The Second Circuit acknowledged that Leiter Minerals may have carved
out a narrow exception to the prior exclusive jurisdiction doctrine, but, for the
same reasons that I believe that Leiter Minerals is distinguishable from the
instant case, the Second Circuit explained that the exception did not apply to its
case. Id. at 861. The Second Circuit reasoned: “The Supreme Court in [Leiter
Minerals] indicated that where the United States’ position is ‘defensive’ it should
be able to choose its forum ‘even though the state litigation has the elements of
an action characterized as quasi in rem.’” Id. at 861 (quoting Leiter Minerals, 352
U.S. at 228). However, in Certified Industries the United States’ position was not
“defensive” because it was not seeking to protect or retain “funds or title to
property in its possession at the commencement of the state proceeding.” Id.
(emphasis added). Therefore, analogizing the case to Bank of New York & Trust
Co., the Second Circuit concluded that the prior exclusive jurisdiction doctrine
applied to bar the injunction sought by the United States. Id. at 861-62; see also
United States v. Akin, 504 F.2d 115, 122 n.5 (10th Cir. 1974) (stating that the
Supreme Court allowed the injunction in Leiter Minerals because “the United
48
Case: 09-30869 Document: 00511512144 Page: 49 Date Filed: 06/17/2011
No. 09-30869
States [was] seeking to protect [its] possession and quiet title by a federal court
proceeding” (citing Leiter Minerals, 352 U.S. at 227-28)).
Just last year, the Second Circuit positively cited to Certified Industries’
reading of Leiter Minerals and the prior exclusive jurisdiction doctrine in
Interworks Systems Inc. v. Merchant Financial Corp., 604 F.3d 692, 701 n.7 (2d
Cir. 2010) (indicating that Certified Industries’ analysis of when an “injunction
against state court proceedings could issue” remained good law). This court too
has positively cited Certified Industries for its articulation of the prior exclusive
jurisdiction doctrine. Signal Props., Inc. v. Farha, 482 F.2d 1136, 1137 (5th Cir.
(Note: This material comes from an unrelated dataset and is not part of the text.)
First-principles data

Within PET-MAD-S 1.6 (machine-learned potential), CdZn3SeTe3 (Amm2) is found to have a bulk modulus of 46 GPa. rhombohedral Ga$_{3}$AlPSb$_{3}$ (R3m) was studied in DFT (PBEsol), where its bulk modulus equals 57 GPa. cubic Au$_{3}$TaS$_{4}$ (P-43m) was studied in DFT (r2SCAN), where its bulk modulus equals 37 GPa. Within rVV10, As2STeSe (P2/m) is found to have a bulk modulus of 39 GPa. Ba2Ag2SeTeCl2 (P4mm) was studied in PET-MAD-S 1.6+D3(BJ) (machine-learned potential), where its bulk modulus equals 38 GPa. orthorhombic Sc$_{2}$TiN$_{2}$ (Immm) was studied in DFT (PBEsol), where its bulk modulus equals 167 GPa. Within DFT (r2SCAN), monoclinic Ca$_{2}$SiSe$_{5}$ (Cm) is found to have a bulk modulus of 34 GPa. trigonal RbLiTeI$_{6}$ (P312) was studied in PBEsol+D3 (remark: doubtful: it relaxed to a cell whose proportions differ from the given one's by over 8%), where its bulk modulus equals 15 GPa. Within SevenNet-0 (machine-learned potential), monoclinic Ag$_{2}$ZnGeSe$_{2}$Te$_{2}$ (C2) is found to have a bulk modulus of 42 GPa. YSbSe (I4/mmm) was studied in SevenNet-0 (machine-learned potential), where its bulk modulus equals 61 GPa. Within PET-OMAD-S (machine-learned potential), trigonal Ta$_{2}$Zr$_{2}$CN (P3m1) is found to have a bulk modulus of 180 GPa. orthorhombic Cs$_{2}$Pb$_{2}$I$_{2}$Cl$_{3}$Br (Amm2) was studied in DFT (PBEsol), where its bulk modulus equals 19 GPa.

1973) (citing Certified Indus., 361 F.2d 857).
CONCLUSION
Therefore, I conclude that, consistent with the relevant Supreme Court
and circuit authority and the views of the leading commentators, Leiter Minerals
does not exempt in rem actions by the United States from the prior exclusive
jurisdiction doctrine—except possibly where it is defensively seeking to quiet its
pre-existing title to property—and because the United States in this case is
proceeding offensively, not defensively, to acquire title to property for the first
time in this federal action filed after Sid-Mar’s commenced the in rem state court
action involving the same parcel of land, the doctrine requires that the
injunction of Sid-Mar’s state court in rem action issued by the district court be
withdrawn. Accordingly, I would vacate the district court’s injunction and
remand the case to it for dismissal, stay, or other proceedings consistent with
this opinion. For these reasons, I respectfully dissent.